## the intense laser-atom physics and ionized electron

In the intense laser-atom physics, atom can eject high energy electron.
Corkum’s work (PRL 71 1994 (1993)) says that the electron is not ionized immediately. Rather it stays in the vicinity of the ion for one or more laser periods.
I don’t know why the electron stays there for a while and why it is not ionized directly? Can you show me other reports about it?
Best wishes!
 Recognitions: Homework Help what is the period of the laser?

 Quote by olgranpappy what is the period of the laser?
The paper does not give the parameters of laser. The parameters I used are E0=0.1 a.u. and w=0.2 a.u. (E0: the amplitude; and w: angular frequency)

Recognitions:
Homework Help

## the intense laser-atom physics and ionized electron

and what is the velocity of the "high energy electron"?

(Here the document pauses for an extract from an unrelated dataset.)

crystal distorts, by its vibration at (½, ½, ¼), which the real one doesn't.", "A ferroelectric cell's permittivity is that of one frozen domain. So a dopant or strain that makes it more polar can lower it here, and yet raise it at room temperature, by bringing the Curie point nearer. No such permittivity has a check against measurements.", "A finer k-mesh moved a soft mode's force constant by up to 0.1 eV/Å² in rutile, anatase and SrTiO₃, which is about 3% of a permittivity of 100, and 30% of one of 1,000. Equivalent axes can differ by as much. Four cases were repeated whole on finer meshes, which moved their gaps by under 1%.", "In the first 63 repeats in Quantum ESPRESSO, with other potentials, PBEsol's 1/ε differed by a median 3%. Soft crystals differed more: KTaO₃'s permittivity was about 330 here and 2,500 there, and BaO's 109 and 75.", "A doped cell is one arrangement, and not an average over them. In r²SCAN+rVV10, another shape of cell moved the permittivity of rutile Ti₆Al₂O₁₅ along c from 151 to 67. In PBEsol it moved the energy of quasi-random Ti₂Ga₃Ta₃O₁₆ by 75 meV per formula unit, more than its distance from anatase, and its gap from 1.75 to 2.30 eV. Dissolving Al₂O₃ in rutile costs 1.30 eV in its cell of 16 formula units, 20% less than in those of 8, 12 and 24. So the arrangement, and the cell's shape, can decide the sign of a change, and of a trend with the share."], "static_permittivity_normal_to_the_film": {"r²SCAN+rVV10": 19.1, "PBEsol": 19.2, "LDA": 20.9}, "static_permittivity_along_a_b_c": {"r²SCAN+rVV10": [37.4, 37.4, 39.3], "PBEsol": [39.3, 39.3, 41.3], "LDA": [36.9, 36.9, 39.0]}, "mean_static_permittivity": {"r²SCAN+rVV10": 38.0, "PBEsol": 40.0, "LDA": 37.6}, "principal_static_permittivities": {"r²SCAN+rVV10": [19.1, 39.3, 55.7], "PBEsol": [19.2, 41.3, 59.4], "LDA": [20.9, 39.0, 53.0]}, "optical_permittivity_along_a_b_c": {"PBEsol on the r²SCAN+rVV10 structure": [5.77, 5.77, 6.44], "PBEsol": [5.72, 5.72, 6.42], "LDA": [5.84, 5.84, 6.52]}, "normal to the film": {"static_permittivity's_numerical_range": {"r²SCAN+rVV10": [18.9, 19.3], "PBEsol": [19.0, 19.4], "LDA": [20.7, 21.2]}, "permittivity_between_fields_of_±1_MV_per_cm": {"r²SCAN+rVV10": 19.1, "PBEsol": 19.2, "LDA": 20.9}, "polarisation_gained_in_each_field_uC_per_cm2": {"r²SCAN+rVV10": [1.57, 1.63], "PBEsol": [1.58, 1.64], "LDA": [1.71, 1.82]}, "energy_stored_in_each_field_J_per_cm3": {"r²SCAN+rVV10": [0.78, 0.82], "PBEsol": [0.78, 0.82], "LDA": [0.84, 0.92]}}, "soft_mode_along_a_b_c_per_cm": {"r²SCAN+rVV10": [223, 223, 268], "PBEsol": [216, 216, 259], "LDA": [225, 225, 275]}, "its_share_of_the_ions'_permittivity": {"r²SCAN+rVV10": [0.51, 0.51, 0.42], "PBEsol": [0.49, 0.49, 0.31], "LDA": [0.39, 0.39, 0.5]}, "the_cell's_lowest_and_highest_optical_vibration_per_cm": {"PBEsol": [110, 815]}, "gap_eV": {"r²SCAN+rVV10": 2.69, "PBEsol": 2.32, "LDA": 2.26, "HSE06": 3.93, "dielectric-dependent hybrid": 3.88}, "dielectric-dependent_hybrid's_share_of_exact_exchange": 0.167, "space_group": {"r²SCAN+rVV10": "Imm2, whose arrangement is itself polar", "PBEsol": "Imm2, whose arrangement is itself polar", "LDA": "Imm2, whose arrangement is itself polar"}, "a_b_c_A": {"r²SCAN+rVV10": [4.64, 4.64, 3.057], "PBEsol": [4.65, 4.65, 3.045], "LDA": [4.598, 4.598, 3.025]}, "angles_deg": {"r²SCAN+rVV10": [90.0, 90.0, 86.5], "PBEsol": [90.0, 90.0, 86.2], "LDA": [90.0, 90.0, 86.7]}, "volume_per_formula_unit_A3": {"r²SCAN+rVV10": 32.84, "PBEsol": 32.85, "LDA": 31.92}, "mean_polar_shift_of_Ti_along_a_b_c_A": {"r²SCAN+rVV10": [0.054, 0.054, 0.0], "PBEsol": [0.057, 0.057, 0.0], "LDA": [0.048, 0.048, 0.0]}, "polarisation_of_the_ions'_shifts_by_formal_charges_uC_per_cm2": {"r²SCAN+rVV10": 7.6, "PBEsol": 8.0, "LDA": 6.5}, "as_a_film": {"normal_along_a_b_c": [0.71, 0.71, 0.0], "mean_stress_in_the_plane_GPa": {"r²SCAN+rVV10": 0.0, "PBEsol": 0.0, "LDA": 0.0}, "energy_over_the_stress-free_cell_meV_per_formula_unit": {"r²SCAN+rVV10": 0.0, "PBEsol": 0.0, "LDA": 0.0}}, "what_explains_them_in_r²SCAN+rVV10": {"by_element": {"Ti": {"mean_bond_A": 1.913, "shortest_bond_A": 1.762, "coordination": 5.2, "largest_shift_A": 0.41, "mean_PBEsol_born_charge_along_a_b_c_e": [5.36, 5.36, 6.15]}, "Sc": {"mean_bond_A": 2.101, "shortest_bond_A": 2.078, "coordination": 6.0, "largest_shift_A": 0.1, "mean_PBEsol_born_charge_along_a_b_c_e": [4.18, 4.18, 4.96]}, "O": {"largest_shift_A": 0.16, "mean_PBEsol_born_charge_along_a_b_c_e": [-2.7, -2.7, -3.12]}}, "framework's_bonds": {"ideal": 45, "lost": 0, "new": 0}, "cations_on_the_sites_beside_each_anion_vacancy": ["Ti Ti Ti"], "valence_edge": {"over_the_mean_potential_at_the_oxygen_cores_eV": 122.56, "elements'_shares": {"O": 0.99}}, "conduction_edge": {"over_the_mean_potential_at_the_oxygen_cores_eV": 125.24, "elements'_shares": {"Ti": 0.9, "O": 0.08}}}, "changes": {"from": "rutile TiO₂ with 2 Sc for Ti and 1 O vacancy in 8 formula units, in the lowest arrangement found, stress-free", "1000 over the mean static permittivity": {"r²SCAN+rVV10": 0.0, "PBEsol": 0.0, "LDA": 0.0, "methods_agree_on_the_sign": "too close to tell"}, "the gap, in eV": {"r²SCAN+rVV10": 0.0, "PBEsol": 0.0, "LDA": 0.0, "HSE06": 0.0, "dielectric-dependent hybrid": 0.0, "methods_agree_on_the_sign": "too close to tell"}}, "r²SCAN+rVV10_structure": {"cell_A": [[4.781, 4.781, 0.0], [4.495, -4.495, 0.0], [-4.638, -0.143, -6.113]], "fractional_positions": {"Ti": "0.3671 0.8959 0.7917; 0.0754 0.6041 0.2083; 0.8797 0.3673 0.7346; 0.2818 0.2500 0.5000; 0.6451 0.1327 0.2654; 0.8089 0.7500 0.5000", "Sc": "0.9831 0.9995 0.9990; 0.4841 0.5005 0.0010", "O": "0.3719 0.1587 0.7320; 0.3719 0.5733 0.7320; 0.0769 0.7500 0.5000; 0.1399 0.3413 0.2680; 0.1399 0.9267 0.2680; 0.1708 0.4955 0.9910; 0.8579 0.0601 0.7275; 0.8579 0.6674 0.7275; 0.5563 0.2500 0.5000; 0.9424 0.2500 0.5000; 0.6305 0.4399 0.2725; 0.3066 0.0052 0.0104; 0.6798 0.0045 0.0090; 0.6305 0.8326 0.2725; 0.7963 0.4948 0.9896"}}, "notes_on_the_results": {"doubts": ["The dopants have one of several orientations to the film, the same at every strain. In the stress-free cell, PBEsol's permittivity is 19.2 normal to this plane, and 19.2 to 59.4 over the planes that are equivalent without dopants or distortions."]}, "run_times": ["a search with the learned potential PET-MAD, 2 runs (23 atoms): 55 to 118 s each on 16 vCPUs (AMD EPYC, Intel Xeon).", "a search with the learned potential PET-MAD (23 atoms): 119 s on 32 vCPUs (AMD EPYC).", "PBEsol relaxation in VASP, 4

 Quote by olgranpappy and what is the velocity of the "high energy electron"?
The energy of the the "high energy electron" is 0.1a.u., or 0.3 a.u., or 0.5 a.u.,......
But most of the electron have the energy 0.1a.u.
I don't know why you need know these values and how they help us solve the problem?

Recognitions:
Homework Help
 Quote by xylai The energy of the the "high energy electron" is 0.1a.u., or 0.3 a.u., or 0.5 a.u.,...... But most of the electron have the energy 0.1a.u. I don't know why you need know these values and how they help us solve the problem?
So, assuming that a.u. means "Hartree atomic units" then the energy of the electron is
$$v^2/2 \sim 0.1 {\rm a.u.}\;,$$
and the velocity of the electron is
$$v\sim0.4 {\rm a.u.}\;.$$

Then, since the size of an atom is about
$$3 {\rm a.u.}\;,$$
the time it takes the electron to "leave the atom" is about
$$3/0.4\sim 7.5 {\rm a.u.}\;.$$
This is on the order of the period of the laser. Right?

Maybe this is all that the Corkum paper means by their statement.

 Quote by olgranpappy So, assuming that a.u. means "Hartree atomic units" then the energy of the electron is $$v^2/2 \sim 0.1 {\rm a.u.}\;,$$ and the velocity of the electron is $$v\sim0.4 {\rm a.u.}\;.$$ Then, since the size of an atom is about $$3 {\rm a.u.}\;,$$ the time it takes the electron to "leave the atom" is about $$3/0.4\sim 7.5 {\rm a.u.}\;.$$ This is on the order of the period of the laser. Right? Maybe this is all that the Corkum paper means by their statement.
But the period of the laser is 2*pi/w=31.4a.u. So I need consider this problem deeply.